Session 2 was dedicated to providing more details of the data processing that was done for Gaia DR1. An overview of the photometric processing and the expectations for photometry in future Gaia data releases was provided by Busso and Jordi, the latter noting how Gaia will become the reference photometric survey for future space and ground based surveys. Veljanoski presented a specific set of statistical tools used in the validation of Gaia DR1, while Clementini previewed the Cepheid and RR Lyrae data (light curves and characterization) that are part of Gaia DR1. Bellas-Velidis presented the expected performance of Gaia for unresolved external galaxies and Blomme provided a status update on the Gaia radial velocity spectrograph processing.
Session 4 was dedicated to science on transients with Gaia. Hodgkin presented the status of the Gaia photometric alerts effort, summarising the properties of the alerts published to date and showing the latest evolution of the alerts tools for users. Blagorodnova discussed in more detail the classification of transients based on Gaia's BP/RP spectra. Jonker discussed the prospects for discovering white dwarf tidal disruption events with Gaia, while Wyrzykowski discussed the possibility of Gaia discoveries of TDEs around supermassive black holes. Roelens provided insights into the way short time scale variables are identified and characterised in the DPAC pipelines and Tanga discussed the identification and processing of solar system objects by Gaia, including the option to alert on newly discovered near earth objects.

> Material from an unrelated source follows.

Surrogate-model predictions

- Fm3̄m La (111) on a Pm3̄m PdCu₃ (111) substrate: estimated r²SCAN+rVV10 work of separation 2.92 J m⁻²
- R3̄m KNdTe₂ (101̄4) on a P4̄3m Cu₃TaSe₄ (110) substrate: estimated r²SCAN+rVV10 work of separation 0.65 J m⁻²
- Pt(111) on CaSnO3(001) (orthorhombic perovskite structure): estimated r²SCAN+rVV10 (remark: this method failed a lab check: a work of adhesion's change between two substrates) work of separation 1.64 J m⁻²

Session 5 contained presentations on the preparations for the scientific exploration of Gaia data. The possibilities for extragalactic science were discussed by Kontizas. Marchetti presented his machine learning algorithm for the search for hypervelocity stars in the Gaia data, which he plans to test extensively on Gaia DR1. The synergies between optical and radio astrometry were discussed by Forbrich. Vickers presented methods to determine stellar ages from the combination of Gaia and LAMOST data, and the session was closed by Poggio with a discussion on the study of the Galactic warp with Gaia data.

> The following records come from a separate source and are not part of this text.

Machine-learning estimates, not calculations

Formula & Theory & Remark & Result \\
\hline
Pt$_3$Sn(111) in contact with Nb-terminated Nb$_2$AlC(0001) & ML-predicted r²SCAN+rVV10 & this method has passed no lab check, and failed one on pairs that react & interfacial cleavage energy 4.9 J m-2 \\
NdPt$_2$(100)/HfB$_{12}$(110) stack & ML-predicted r²SCAN+rVV10 & - & work of separation (WoS) 4 J m-2 \\
P4/mmm FePt(100) on I4/mmm TiGa3(112) & ML-predicted r²SCAN+rVV10 & - & work of separation (WoS) 3.9 J m-2 \\
R-3c Ga2O3(10-11) on P41212 TeO2(100) & ML-predicted r²SCAN+rVV10 & - & work of separation (WoS) 0.7 J m-2 \\
Ti(0001)/TiO(001) stack & ML-predicted r²SCAN+rVV10 & - & work of separation (WoS) 3.6 J m-2 \\
LaMg$_3$(100)/AlP(110) stack & ML-predicted r²SCAN+rVV10 & this method failed a lab check: work of separation & work of separation (WoS) 1.5 J m-2 \\
CuAl(11$\bar{2}$)/Mo$_3$B$_2$(201) stack & ML-predicted r²SCAN+rVV10 & - & work of separation (WoS) 4.1 J m-2 \\
HoS(100)/LuRh$_2$(100) stack & ML-predicted r²SCAN+rVV10 & - & work of separation (WoS) 2.3 J m-2 \\
KI(110) [Fm-3m] on top of Ag2BaSnSe4(001) [I222] & ML-predicted r²SCAN+rVV10 & - & work of separation (WoS) 0.4 J m-2 \\
TaSi$_2$(10$\bar{1}$0)/Ge(110) stack & ML-predicted r²SCAN+rVV10 & this method failed a lab check: work of separation & work of separation (WoS) 2.5 J m-2 \\
YSi(001)/Mo(110) stack & ML-predicted r²SCAN+rVV10 & - & work of separation (WoS) 3 J m-2 \\
HfB$_2$(10$\bar{1}$1)/HfRu(110) stack & ML-predicted r²SCAN+rVV10 & - & work of separation (WoS) 4.8 J m-2 \\
Ag(110)/LaH$_2$(111) stack & ML-predicted r²SCAN+rVV10 & - & work of separation (WoS) 1.5 J m-2 \\
TaRu(101)/TiS$_2$(0001) stack & ML-predicted r²SCAN+rVV10 & this method failed a lab check: work of separation & work of separation (WoS) 2.5 J m-2 \\
Cr$_5$B$_3$(112)/Rb$_2$PtS$_2$(011) stack & ML-predicted r²SCAN+rVV10 & this method failed a lab check: work of separation & work of separation (WoS) 1.5 J m-2 \\
hexagonal La(0001)/NiAs(10$\bar{1}$0) stack & ML-predicted r²SCAN+rVV10 & - & work of separation (WoS) 2.9 J m-2 \\
MgAu(110)/HfC(100) stack & ML-predicted r²SCAN+rVV10 & - & work of separation (WoS) 1.7 J m-2 \\
ThN(111)/hexagonal ZnS(10$\bar{1}$0) [4H polytype] stack & ML-predicted r²SCAN+rVV10 & this method failed a lab check: work of separation & work of separation (WoS) 2 J m-2 \\
Fm-3m CdO(100) on P42/mnm ZnSb2O6(100) & ML-predicted r²SCAN+rVV10 & - & work of separation (WoS) 0.8 J m-2 \\
Ru(10$\bar{1}$0)/Cs$_2$Se$_3$(010) stack & ML-predicted r²SCAN+rVV10 & this method failed a lab check: work of separation & work of separation (WoS) 1.5 J m-2 \\
PdCu$_3$(100)/monoclinic HfZrO$_4$(001) [ferroelectric hafnia (100)] stack & ML-predicted r²SCAN+rVV10 & this method failed a lab check: work of separation & work of separation (WoS) 1.4 J m-2 \\
Ba$_3$As$_2$O$_8$(0001)/MgBr$_2$(0001) stack & ML-predicted r²SCAN+rVV10 & - & work of separation (WoS) 0.2 J m-2 \\
TiRe(111)/Ge$_2$Sb$_2$Te$_5$(0001) stack & ML-predicted r²SCAN+rVV10 & this method failed a lab check: work of separation & work of separation (WoS) 2.7 J m-2 \\
VB$_2$(10$\bar{1}$1)/V(100) stack & ML-predicted r²SCAN+rVV10 & - & work of separation (WoS) 4.4 J m-2 \\
TmIn$_3$(110)/W$_2$C(111) stack & ML-predicted r²SCAN+rVV10 & - & work of separation (WoS) 3.3 J m-2 \\
NbC(100)/Pd$_3$S(110) stack & ML-predicted r²SCAN+rVV10 & - & work of separation (WoS) 2.2 J m-2 \\
TiAl(101) in contact with Si-terminated W$_5$Si$_3$(110) & ML-predicted r²SCAN+rVV10 & this method has passed no lab check, and failed one on pairs that react & interfacial cleavage energy 3.3 J m-2 \\
Fm-3m Au(100) on I-42d SiO2(100) & ML-predicted r²SCAN+rVV10 & this method failed a lab check: work of separation & work of separation (WoS) 1.4 J m-2 \\
Ru(10$\bar{1}$0)/LiTa$_3$O$_8$(010) stack & ML-predicted r²SCAN+rVV10 & this method failed a lab check: work of separation & work of separation (WoS) 1.8 J m-2 \\
MoB$_2$(10$\bar{1}$4)/Ti$_3$AlC$_2$(0001) stack & ML-predicted r²SCAN+rVV10 & - & work of separation (WoS) 4.8 J m-2 \\
ScSb(100)/CuInO$_2$(01$\bar{1}$2) stack & ML-predicted r²SCAN+rVV10 & this method failed a lab check: work of separation & work of separation (WoS) 1 J m-2 \\
CuAu(101) in contact with Na$_2$O(111) & ML-predicted r²SCAN+rVV10 & this method failed a lab check: a work of adhesion's change between two substrates & interfacial cleavage energy 0.6 J m-2 \\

Session 6 focused on the distance scale which is of course expected to undergo major improvements with future Gaia data releases. The expected improvements in the physics of Cepheids and RR Lyrae variables was discussed by Marconi, while Kervella focused on the synergy between Gaia measurements of Cepheids and optical interferometry of those stars. Anderson presented his efforts at cleaning up calibration samples for the Cepheid Period-Luminosity relation through the use of radial velocities to weed out binaries. The Cepheids and RR Lyrae in the Magellanic clouds were discussed by Ripepi and Muraveva, respectively. Ruiz Dern closed the session with a discussion on the future calibration of the Red Clump star luminosities with Gaia.

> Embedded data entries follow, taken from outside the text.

Surrogate-model predictions

According to ML-predicted HSE, N incorporated on the O sublattice complexed with As incorporated on the O sublattice (N_O–As_O) in monoclinic HfO2 has a binding energy (positive if they attract) (As_O(-1) + N_O(-1) → As_O–N_O(-2)) of -0.14 eV.
At the ML-estimated HSE level, Lu incorporated on the C sublattice complexed with As incorporated on the C sublattice (Lu_C–As_C) in 4H-SiC (P63mc) shows a binding energy (positive if they attract) (As_C(+1) + Lu_C(-1) → As_C–Lu_C(0)) of 0.38 eV.
According to ML-HSE, Se incorporated on the S sublattice complexed with Fe incorporated on the Mo sublattice (Se_S–Fe_Mo) in molybdenite (MoS2) (P63/mmc) has a binding energy (positive if they attract) (between neutral defects) of -0.05 eV.
According to estimated HSE, Al on Hf's site next to Mg on Zr's site in HfZrO4 (Pc) (an ordered alloy) has a binding energy (positive if they attract) (between neutral defects) of 1.33 eV.
According to estimated HSE, Cu in an interstitial position complexed with Zn incorporated on the Ga sublattice (Cu_i–Zn_Ga) in zinc blende GaAs (F-43m) has a binding energy (positive if they attract) (Fermi level at mid-gap) of 0.51 eV.
According to ML-predicted HSE, C on Al's site next to interstitial Co in wurtzite AlN (P63mc) has a binding energy (positive if they attract) (C_Al(-1) + Co_i(0) → C_Al–Co_i(-1)) of 3.34 eV.
According to surrogate HSE, interstitial H next to interstitial Na in monoclinic ZrO2 (P21/c) has a binding energy (positive if they attract) (H_i(+1) + Na_i(+1) → H_i–Na_i(+2)) of -0.04 eV.
According to surrogate HSE, Li incorporated on the Al sublattice complexed with Ga incorporated on the Al sublattice (Li_Al–Ga_Al) in corundum (Al2O3) has a binding energy (positive if they attract) (between neutral defects) of 0.09 eV.
At the ML-HSE level, Ni in an interstitial position complexed with Co in an interstitial position (Ni_i–Co_i) in diamond cubic Si (Fd-3m) shows a binding energy (positive if they attract) (Co_i(+1) + Ni_i(0) → Co_i–Ni_i(+1)) of 0.11 eV.
According to ML-estimated HSE, Mn in an interstitial position complexed with Cu in an interstitial position (Mn_i–Cu_i) in hexagonal BN has a binding energy (positive if they attract) (Cu_i(0) + Mn_i(0) → Cu_i–Mn_i(0)) of 2.08 eV.
At the ML-predicted HSE level, P incorporated on the Si sublattice complexed with Na incorporated on the Si sublattice (P_Si–Na_Si) in sinoite (Si2N2O) shows a binding energy (positive if they attract) (Na_Si(0) + P_Si(+1) → Na_Si–P_Si(+1)) of 1.03 eV.
According to ML-estimated HSE, K in an interstitial position complexed with C incorporated on the N sublattice (K_i–C_N) in hexagonal GaN has a binding energy (positive if they attract) (C_N(0) + K_i(+1) → C_N–K_i(+1)) of 0.26 eV.
According to ML-estimated HSE, Mo incorporated on the In sublattice complexed with As incorporated on the P sublattice (Mo_In–As_P) in zinc blende InP has a binding energy (positive if they attract) (As_P(0) + Mo_In(+1) → As_P–Mo_In(+1)) of 0.27 eV.
At the ML-HSE level, Ni in an interstitial position complexed with Cr in an interstitial position (Ni_i–Cr_i) in cubic diamond (C) shows a binding energy (positive if they attract) (Fermi level at mid-gap) of 1.71 eV.
According to ML-estimated HSE, substitutional Si complexed with substitutional Br (Si_Ge–Br_Ge) in diamond-cubic Ge has a binding energy (positive if they attract) (Br_Ge(0) + Si_Ge(0) → Br_Ge–Si_Ge(0)) of 0.19 eV.
According to ML-HSE, Fe on Si's site next to Hf on Si's site in α-quartz SiO2 (P3221) has a binding energy (positive if they attract) (Fermi level at the valence band's top) of 0.31 eV.
According to ML-estimated HSE, Ca incorporated on the W sublattice complexed with Be incorporated on the W sublattice (Ca_W–Be_W) in 2H-WS2 has a binding energy (positive if they attract) (Be_W(-1) + Ca_W(-2) → Be_W–Ca_W(-3)) of 0.29 eV.
According to ML-predicted HSE, Na in an interstitial position complexed with B incorporated on the Ge sublattice (Na_i–B_Ge) in zinc blende Si0.5Ge0.5 (ordered mixed crystal) has a binding energy (positive if they attract) (B_Ge(-1) + Na_i(+1) → B_Ge–Na_i(0)) of 0.29 eV.
According to ML-predicted HSE, La incorporated on the Ga sublattice complexed with Hf incorporated on the Ga sublattice (La_Ga–Hf_Ga) in beta-Ga2O3 (C2/m) has a binding energy (positive if they attract) (between neutral defects) of 0.1 eV.
At the ML-predicted HSE level, Cd incorporated on the Sn sublattice complexed with Al incorporated on the Sn sublattice (Cd_Sn–Al_Sn) in rutile SnO2 shows a binding energy (positive if they attract) (Al_Sn(0) + Cd_Sn(+1) → Al_Sn–Cd_Sn(+1)) of 0.94 eV.
According to ML-predicted HSE, Sn incorporated on the In sublattice complexed with Cl incorporated on the O sublattice (Sn_In–Cl_O) in c-In2O3 has a binding energy (positive if they attract) (between neutral defects) of -0.67 eV.
According to estimated HSE, N incorporated on the O sublattice complexed with F incorporated on the O sublattice (N_O–F_O) in wurtzite ZnO has a binding energy (positive if they attract) (Fermi level at mid-gap) of 0.45 eV.
According to ML-predicted HSE, F in an interstitial position complexed with Ga incorporated on the Al sublattice (F_i–Ga_Al) in zinc blende AlAs has a binding energy (positive if they attract) (Ga_Al(0) + F_i(+1) → Ga_Al–F_i(+1)) of -0.01 eV.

Session 7 contained presentations on synergies between Gaia and other surveys and on new astrometric instrument initiatives. Cellino discussed ground based observations that are needed to complement Gaia's observations of minor bodies in the solar system. Ranalli presented an in-depth study of the detection and characterisation of exoplanets with Gaia, noting the benefits of extending the Gaia mission for the study of long-period systems. Vallenari presented an overview of the synergies between ground and space for open clusters studies and provided a preview of the improvement in the study of internal cluster kinematics with Gaia, showing a comparison of Tycho-2 and Gaia DR1 proper motions. Athanassoula discussed N-body models for our Galaxy in the context of future Gaia data releases. Feltzing discussed ground based spectroscopy projects aimed at complementing Gaia, in particular 4MOST and WEAVE. The session was closed by a presentation from Leger on the proposed astrometry mission Theia, which aims at sub-microarcsecond differential astrometry.
During the closing remarks for Symposium 1, Walton summarised highlights from the symposium, noting that each GREAT symposium has attracted a larger number of talks and attendees. In addition to the main speaker programme, there were 21 short poster presentations. The next GREAT plenary would be proposed as a symposium at the 2017 EWASS in Prague, Czech Republic.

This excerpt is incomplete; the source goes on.